Chapter 7: Artificial Neural Networks Flashcards
Give the three types of neural network models
single neuron model
single layer perceptron
multilayer perceptron
how is the output of a neuron created
activation function * ( sum of (weights * input) + bias )
what does an activation function do
squishes the amplitude range of the output signal
give some activation functions
identity
threshold
sigmoid/ tanh
Relu
what is the identity function
no change φ(v) = v
what is the symbol for the activation function
phi φ
what is the threshold function
maps to {-1 , 1}
φ(v) = 1 if v >= 0
-1 if v < 0
what is the sigmoid function
maps to { 0 , 1 }
1 / 1 + exp (-v)
give the tanh sigmoid function
maps to { -1, 1}
exp( 2v ) - 1
—————-
exp( 2v ) + 1
give the rectified linear unit function
maps to ( v, 0 )
φ(v) = v if v >= 0
0 if v < 0
what does relu stand for
rectified linear unit
describe a single layer perceptron
one input layer
one output layer
what are hidden layers
between the input and output
creates complex function
what is a multi layer perceptron
also called a feed forward neural network
consists of at least three layers
what are the hyperparameters in a neural network
the number of hidden layers
the number of neurons in each layer
the number of hidden layers
what is training in neural networks
the process of finding the optimal settings for the weights
what are the two training methods for a neural network
Hebbian learning
gradient descent
what is Hebbian learning
calculate weights based on the values of the nodes at either end
wij = learning rate * xi * xj
how is gradient descent different in a neural network
we cant set to 0 as this is an unsolvable equation
what is the perceptron algorithm
train a single neuron by minimising the perceptron criterion using SGD.
The activation function is identity and the weights and bias equivalent to coefficient vector of linear model
what is the perceptron criterion (describe)
how we minimise the error function in the perceptron algorithm
give the equation of the perceptron criterion
O(w) = - sum yi (W^T Xtilde i)

Task prompt
Using the flashcards on artificial neural networks, answer the following briefly.
1. Which three types of neural network models are listed?
2. What is the minimum number of layers in a multilayer perceptron?
3. Which two training methods are given for a neural network?

Records supplied
[r2SCAN, harmonic] orthorhombic CuSbS (space group Pmn21): min ω_opt(Γ) (r2SCAN, < 0 if imaginary) = 64 cm-1, max. phonon frequency at q = 0 (r2SCAN, without NAC) = 306 cm-1, lowest wavenumber of the cell-doubling phonons calculated with r2SCAN (negative if imaginary) = 12 cm-1, r²SCAN minimum phonon frequency (negative if imaginary, otherwise set to 0) = 0 cm-1, maximum phonon energy ħω_max (r²SCAN) = 307 cm-1, mode-averaged phonon frequency ω_avg from the r2SCAN meta-GGA = 148 cm-1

Simulation summary

Compound & Space group & Case & Method & Result & experiment \\
\hline
In11VMo12O48 & Cmmm & - & HSE06 & theoretical density 6.31 g cm⁻³; decomposition energy ΔEd (compound minus competing phases) 15 meV atom⁻¹ & - \\
AlTi7N8 & Fm-3m & - & r2SCAN & theoretical density 5.26 g cm⁻³; decomposition energy ΔEd (compound minus competing phases) 72 meV atom⁻¹; E_coh 6.50 eV per atom; DOS at the Fermi level 0.42 per eV per atom & - \\
Tb4Mg2Pd4H & Amm2 & NM calculation & r2SCAN & theoretical density 8.19 g cm⁻³; DOS at the Fermi level 0.698 per eV per atom & - \\
BaRu6O12 & P4/n & - & r2SCAN & theoretical density 6.73 g cm⁻³; decomposition energy ΔEd (compound minus competing phases) 13 meV atom⁻¹; E_coh 5.26 eV per atom; DOS at the Fermi level 0.30 per eV per atom & - \\
BaLaSn & I4/mmm & - & r2SCAN & theoretical density 5.41 g cm⁻³; decomposition energy ΔEd (compound minus competing phases) 30 meV atom⁻¹; E_coh 3.80 eV per atom; DOS at the Fermi level 0.50 per eV per atom & - \\
HgNi7Al16O32 & Cm & - & r²SCAN+U & theoretical density 4.79 g cm⁻³; decomposition energy ΔEd (compound minus competing phases) 68 meV atom⁻¹ & - \\
Bi2MoO6 & Cmce & - & r²SCAN+rVV10 & theoretical density 8.55 g cm⁻³; decomposition energy ΔEd (compound minus competing phases) 53 meV atom⁻¹; E_coh 4.88 eV per atom & Bi2MoO6 (koechlinite, Pca21): density = 8.28 g/cm³ (X-ray density) \\
Ca2MnO4 (dicalcium manganate) & Cmce & - & r²SCAN+rVV10 & theoretical density 4.16 g cm⁻³; decomposition energy ΔEd (compound minus competing phases) -13 meV atom⁻¹; E_coh 5.63 eV per atom & Ca2MnO4 (K2NiF4 type, I4/mmm): density = 4.067 g/cm³ (powder, 298 K, from measured lattice constants, X-ray density) \\
Sb2TeSe2 & R3m & - & optB86b-vdW & theoretical density 6.08 g cm⁻³; decomposition energy ΔEd (compound minus competing phases) -2 meV atom⁻¹ & - \\
YNi2 & Fd-3m & - & r2SCAN & theoretical density 7.59 g cm⁻³; decomposition energy ΔEd (compound minus competing phases) 5 meV atom⁻¹; E_coh 4.84 eV per atom; DOS at the Fermi level 0.39 per eV per atom & - \\
RbCuTe3 & P-1 & - & r²SCAN+rVV10 & theoretical density 5.44 g cm⁻³; decomposition energy ΔEd (compound minus competing phases) 49 meV atom⁻¹; E_coh 2.92 eV per atom & - \\
MgAl2C2 & P-3m1 & - & r2SCAN & theoretical density 3.08 g cm⁻³; E_coh 4.59 eV per atom & - \\
Zr3C2 & R-3m & - & PBEsol & theoretical density 6.48 g cm⁻³; decomposition energy ΔEd (compound minus competing phases) 41 meV atom⁻¹; DOS at the Fermi level 0.35 per eV per atom & - \\
corundum-type Ti2O3 & R-3c & - & r²SCAN+rVV10 & theoretical density 4.66 g cm⁻³; decomposition energy ΔEd (compound minus competing phases) 19 meV atom⁻¹; E_coh 6.90 eV per atom & density = 4.6 g/cm³ (trigonal), cohesive energy = 6.641 eV per atom (heats of formation) \\
LaMg2Pd & Cmcm & - & r2SCAN & theoretical density 5.15 g cm⁻³; decomposition energy ΔEd (compound minus competing phases) -29 meV atom⁻¹; E_coh 3.41 eV per atom; DOS at the Fermi level 0.52 per eV per atom & - \\
BaCu5P3 & Cmcm & - & r2SCAN & theoretical density 6.47 g cm⁻³; decomposition energy ΔEd (compound minus competing phases) 17 meV atom⁻¹; E_coh 3.95 eV per atom; DOS at the Fermi level 0.36 per eV per atom & - \\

DFT results

Rb2 S1 Se2 Ti1 (P-1) / r2SCAN+rVV10 / B/G: 2.32 / longitudinal sound velocity: 2.89 km s⁻¹ / S-wave velocity VS: 1.51 km s⁻¹ / mean sound speed: 1.69 km s⁻¹ / Debye temperature θD: 157 K / amorphous limit of the lattice thermal conductivity: 0.32 W m-1 K-1
Ir1 Nb1 Rh2 (P4/mmm) / r2SCAN (remark: metallic, and in good metals electrons carry most of the heat) / B/G: 1.66 / longitudinal sound velocity: 6.18 km s⁻¹ / S-wave velocity VS: 3.57 km s⁻¹ / mean sound speed: 3.97 km s⁻¹ / Debye temperature θD: 483 K / amorphous limit of the lattice thermal conductivity: 1.2 W m-1 K-1
H1 N2 P1 (P2_12_12_1) / r2SCAN / B/G: 1.08 / longitudinal sound velocity: 7.64 km s⁻¹ / S-wave velocity VS: 4.92 km s⁻¹ / mean sound speed: 5.40 km s⁻¹ / Debye temperature θD: 754 K / amorphous limit of the lattice thermal conductivity: 2.1 W m-1 K-1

Exercise answer
1. Single neuron model, single layer perceptron and multilayer perceptron.
2. Three.
3. Hebbian learning and gradient descent.